#### Directions for this task
Transcribe all of the listing exactly.

#### Source material
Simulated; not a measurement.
{"formula": "Zr3Mo", "space_group": "Imm2", "property": "plasma frequency and Fermi velocity", "method": {"name": "r²SCAN", "program": "The DFT code and BoltzTraP2 26.3.1", "known_error": "In our tests on 28 metals, its plasma frequencies missed the measured ones by 13% in the median and were mostly too high, most of all in the magnets Fe and FeSn, at 1.7 and 2.6 times the measured."}, "notes": ["BoltzTraP2 interpolated the bands from 1105 irreducible k-points. The sums over the Fermi surface are at 300 K, without spin–orbit coupling. The plasma frequency is Drude's, unscreened. All electrons are taken to have one mean free path λ, which isn't calculated. Correlations that make electrons heavier are left out."], "structure": {"cell": {"a": 3.429, "b": 9.891, "c": 4.973}, "sites": [["Zr", "2a", 0, 0, 0], ["Zr", "4d", 0, 0.2172, 0.4912], ["Mo", "2b", 0, 0.5, 0.0235]], "relaxed_in": "r²SCAN", "starting_structure": "a calculated one from the Alexandria database"}, "values": {"plasma_frequency_eV": 4.42, "rms_fermi_velocity_1e5_m_per_s": 4.46, "resistivity_times_mean_free_path_1e-16_ohm_m2": 11.7, "lowest_plasma_frequency_eV": 3.46, "highest_plasma_frequency_eV": 5.14, "resistivity_times_mean_free_path_along_best_axis_1e-16_ohm_m2": 8.51, "resistivity_times_mean_free_path_along_worst_axis_1e-16_ohm_m2": 19.1}, "ground_state": {"method": "r²SCAN", "program": "dft", "energy_above_hull_meV_per_atom": 59, "magnetic_order": "none"}, "notes_on_the_results": {"notes": ["The plasma frequency is 5.14 eV along a, 4.51 along c and 3.46 along b, with a root mean square of 4.42. On their own k-mesh, these sums have 0.79 states per eV and atom at the Fermi level.", "The resistivity times λ is 8.51 × 10⁻¹⁶ Ω m² along a, 11.5 along c and 19.1 along b, with a harmonic mean of 11.7."]}, "run_times": {"this_property": ["r²SCAN single point with band energies, 4 runs (4 atoms, 540 k-points): from 15 s (bands at 162 k-points) to 23 s (bands at 320 k-points) on 4 vCPUs (AMD EPYC), summing to 79 s.", "r²SCAN single point with band energies (4 atoms, 540 k-points, bands at 1,105 k-points): 12 s on 16 vCPUs (AMD EPYC).", "BoltzTraP2, band interpolation and Boltzmann transport, 3 runs (4 atoms, 5 bands): from 4 s (408 irreducible k-points) to 7 s (1,105 irreducible k-points) on 4 vCPUs (AMD EPYC), summing to 16 s.", "Together these used 9.5 vCPU-minutes."]}}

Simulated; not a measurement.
{"formula": "FeB", "space_group": "Pnma", "property": "vacancy", "of": {"defect": "Fe vacancy", "charge": 0}, "method": {"name": "r²SCAN supercell, relaxed in a fixed cell", "program": "dft", "known_error": "In 25 pure metals the vacancy's energy was 0.3 eV from the measured one on average and up to 1.1 eV off; no alloy or metallic compound was checked, and of magnetic compounds only two oxides, whose O vacancies were 0.3 and 0.9 eV too high."}, "notes": ["It is in an antiferromagnetic supercell of 96 atoms that repeats every 8.6 Å.", "In the compound the chemical potential of Fe is at most its element's, and wherever it is lower, the vacancy costs less by as much.", "The remaining notes are on the crystal's structure and ground state.", "A real form can lie above another if it is made at high pressure or temperature. DFT can also misrank two forms, as r²SCAN puts rutile above anatase, and hcp Co above bcc.", "r²SCAN puts the magnetic metals Cr, Fe and Co too low in energy beside many of their compounds, so one that has been made can seem unstable, most of all where that element is among its competing phases.", "r²SCAN can give a metal moments that are too large, or that the real one lacks, and can choose the wrong order."], "caution": "The crystal's structure or ground state is in some doubt; see the notes after the results.", "structure": {"cell": {"a": 5.488, "b": 2.926, "c": 4.05}, "sites": [["Fe", "4c", 0.1806, 0.25, 0.1207], ["B", "4c", 0.0357, 0.25, 0.6155]], "relaxed_in": "r²SCAN", "starting_structure": "a measured one from the Crystallography Open Database"}, "values": {"formation_energy_with_its_atom_put_in_its_element_eV": 1.79, "the_same_with_no_atom_moved_eV": 1.97, "element_as": "ferromagnetic bcc Fe (space group Im-3m)", "change_of_net_moment_muB": 3.4}, "ground_state": {"method": "r²SCAN", "program": "dft", "energy_above_hull_meV_per_atom": 20, "magnetic_order": "antiferromagnetic"}, "notes_on_the_results": {"notes": ["A magnetic order or a slight distortion makes its Fe atoms unlike, and this is the cheapest that was calculated.", "Relaxing moves the nearest atoms: 7 B by 0.03 to 0.13 Å inwards.", "A learned potential (PET-OMat) gave DFT its first guesses, and found no other low minimum by pushing the atoms around this vacancy. Also relaxed: another Fe, 0.03 eV higher (its largest move is B's 0.10 Å).", "The remaining notes are on the crystal's structure and ground state.", "The crystal lies 20 meV per atom above another structure of this formula, one from the Materials Project in space group Cmcm.", "In its magnetic order, a distortion strains the crystal by up to 0.3% and shifts atoms by up to 0.04 Å, which is averaged out in the structure that is given."]}, "run_times": {"this_property": ["The learned potential PET-OMat, relaxations of a supercell with a vacancy (95 atoms, 2 defect positions): 38 s on 16 vCPUs (AMD EPYC).", "r²SCAN relaxation in a fixed cell, 3 runs (24 k-points, spin-polarised): from 3.7 min (96 atoms, 5 steps) to 4.1 min (95 atoms, 6 steps) on 16 vCPUs (AMD EPYC), summing to 12 min.", "r²SCAN single point, 4 runs (spin-polarised): from 16 s (16 atoms, 144 k-points) to 3.6 min (95 atoms, 24 k-points) on 16 vCPUs (AMD EPYC), summing to 7.6 min.", "r²SCAN single point, 2 runs (95 atoms, 192 k-points, spin-polarised): 11 min each on 32 vCPUs (AMD EPYC).", "Together these used 17 vCPU-hours.", "Its runs, timed or not, include those on the perfect crystal, but not any shared ones behind its element's energy."]}}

#### The completed task
Simulated; not a measurement.
{"formula": "Zr3Mo", "space_group": "Imm2", "property": "plasma frequency and Fermi velocity", "method": {"name": "r²SCAN", "program": "The DFT code and BoltzTraP2 26.3.1", "known_error": "In our tests on 28 metals, its plasma frequencies missed the measured ones by 13% in the median and were mostly too high, most of all in the magnets Fe and FeSn, at 1.7 and 2.6 times the measured."}, "notes": ["BoltzTraP2 interpolated the bands from 1105 irreducible k-points. The sums over the Fermi surface are at 300 K, without spin–orbit coupling. The plasma frequency is Drude's, unscreened. All electrons are taken to have one mean free path λ, which isn't calculated. Correlations that make electrons heavier are left out."], "structure": {"cell": {"a": 3.429, "b": 9.891, "c": 4.973}, "sites": [["Zr", "2a", 0, 0, 0], ["Zr", "4d", 0, 0.2172, 0.4912], ["Mo", "2b", 0, 0.5, 0.0235]], "relaxed_in": "r²SCAN", "starting_structure": "a calculated one from the Alexandria database"}, "values": {"plasma_frequency_eV": 4.42, "rms_fermi_velocity_1e5_m_per_s": 4.46, "resistivity_times_mean_free_path_1e-16_ohm_m2": 11.7, "lowest_plasma_frequency_eV": 3.46, "highest_plasma_frequency_eV": 5.14, "resistivity_times_mean_free_path_along_best_axis_1e-16_ohm_m2": 8.51, "resistivity_times_mean_free_path_along_worst_axis_1e-16_ohm_m2": 19.1}, "ground_state": {"method": "r²SCAN", "program": "dft", "energy_above_hull_meV_per_atom": 59, "magnetic_order": "none"}, "notes_on_the_results": {"notes": ["The plasma frequency is 5.14 eV along a, 4.51 along c and 3.46 along b, with a root mean square of 4.42. On their own k-mesh, these sums have 0.79 states per eV and atom at the Fermi level.", "The resistivity times λ is 8.51 × 10⁻¹⁶ Ω m² along a, 11.5 along c and 19.1 along b, with a harmonic mean of 11.7."]}, "run_times": {"this_property": ["r²SCAN single point with band energies, 4 runs (4 atoms, 540 k-points): from 15 s (bands at 162 k-points) to 23 s (bands at 320 k-points) on 4 vCPUs (AMD EPYC), summing to 79 s.", "r²SCAN single point with band energies (4 atoms, 540 k-points, bands at 1,105 k-points): 12 s on 16 vCPUs (AMD EPYC).", "BoltzTraP2, band interpolation and Boltzmann transport, 3 runs (4 atoms, 5 bands): from 4 s (408 irreducible k-points) to 7 s (1,105 irreducible k-points) on 4 vCPUs (AMD EPYC), summing to 16 s.", "Together these used 9.5 vCPU-minutes."]}}

Simulated; not a measurement.
{"formula": "FeB", "space_group": "Pnma", "property": "vacancy", "of": {"defect": "Fe vacancy", "charge": 0}, "method": {"name": "r²SCAN supercell, relaxed in a fixed cell", "program": "dft", "known_error": "In 25 pure metals the vacancy's energy was 0.3 eV from the measured one on average and up to 1.1 eV off; no alloy or metallic compound was checked, and of magnetic compounds only two oxides, whose O vacancies were 0.3 and 0.9 eV too high."}, "notes": ["It is in an antiferromagnetic supercell of 96 atoms that repeats every 8.6 Å.", "In the compound the chemical potential of Fe is at most its element's, and wherever it is lower, the vacancy costs less by as much.", "The remaining notes are on the crystal's structure and ground state.", "A real form can lie above another if it is made at high pressure or temperature. DFT can also misrank two forms, as r²SCAN puts rutile above anatase, and hcp Co above bcc.", "r²SCAN puts the magnetic metals Cr, Fe and Co too low in energy beside many of their compounds, so one that has been made can seem unstable, most of all where that element is among its competing phases.", "r²SCAN can give a metal moments that are too large, or that the real one lacks, and can choose the wrong order."], "caution": "The crystal's structure or ground state is in some doubt; see the notes after the results.", "structure": {"cell": {"a": 5.488, "b": 2.926, "c": 4.05}, "sites": [["Fe", "4c", 0.1806, 0.25, 0.1207], ["B", "4c", 0.0357, 0.25, 0.6155]], "relaxed_in": "r²SCAN", "starting_structure": "a measured one from the Crystallography Open Database"}, "values": {"formation_energy_with_its_atom_put_in_its_element_eV": 1.79, "the_same_with_no_atom_moved_eV": 1.97, "element_as": "ferromagnetic bcc Fe (space group Im-3m)", "change_of_net_moment_muB": 3.4}, "ground_state": {"method": "r²SCAN", "program": "dft", "energy_above_hull_meV_per_atom": 20, "magnetic_order": "antiferromagnetic"}, "notes_on_the_results": {"notes": ["A magnetic order or a slight distortion makes its Fe atoms unlike, and this is the cheapest that was calculated.", "Relaxing moves the nearest atoms: 7 B by 0.03 to 0.13 Å inwards.", "A learned potential (PET-OMat) gave DFT its first guesses, and found no other low minimum by pushing the atoms around this vacancy. Also relaxed: another Fe, 0.03 eV higher (its largest move is B's 0.10 Å).", "The remaining notes are on the crystal's structure and ground state.", "The crystal lies 20 meV per atom above another structure of this formula, one from the Materials Project in space group Cmcm.", "In its magnetic order, a distortion strains the crystal by up to 0.3% and shifts atoms by up to 0.04 Å, which is averaged out in the structure that is given."]}, "run_times": {"this_property": ["The learned potential PET-OMat, relaxations of a supercell with a vacancy (95 atoms, 2 defect positions): 38 s on 16 vCPUs (AMD EPYC).", "r²SCAN relaxation in a fixed cell, 3 runs (24 k-points, spin-polarised): from 3.7 min (96 atoms, 5 steps) to 4.1 min (95 atoms, 6 steps) on 16 vCPUs (AMD EPYC), summing to 12 min.", "r²SCAN single point, 4 runs (spin-polarised): from 16 s (16 atoms, 144 k-points) to 3.6 min (95 atoms, 24 k-points) on 16 vCPUs (AMD EPYC), summing to 7.6 min.", "r²SCAN single point, 2 runs (95 atoms, 192 k-points, spin-polarised): 11 min each on 32 vCPUs (AMD EPYC).", "Together these used 17 vCPU-hours.", "Its runs, timed or not, include those on the perfect crystal, but not any shared ones behind its element's energy."]}}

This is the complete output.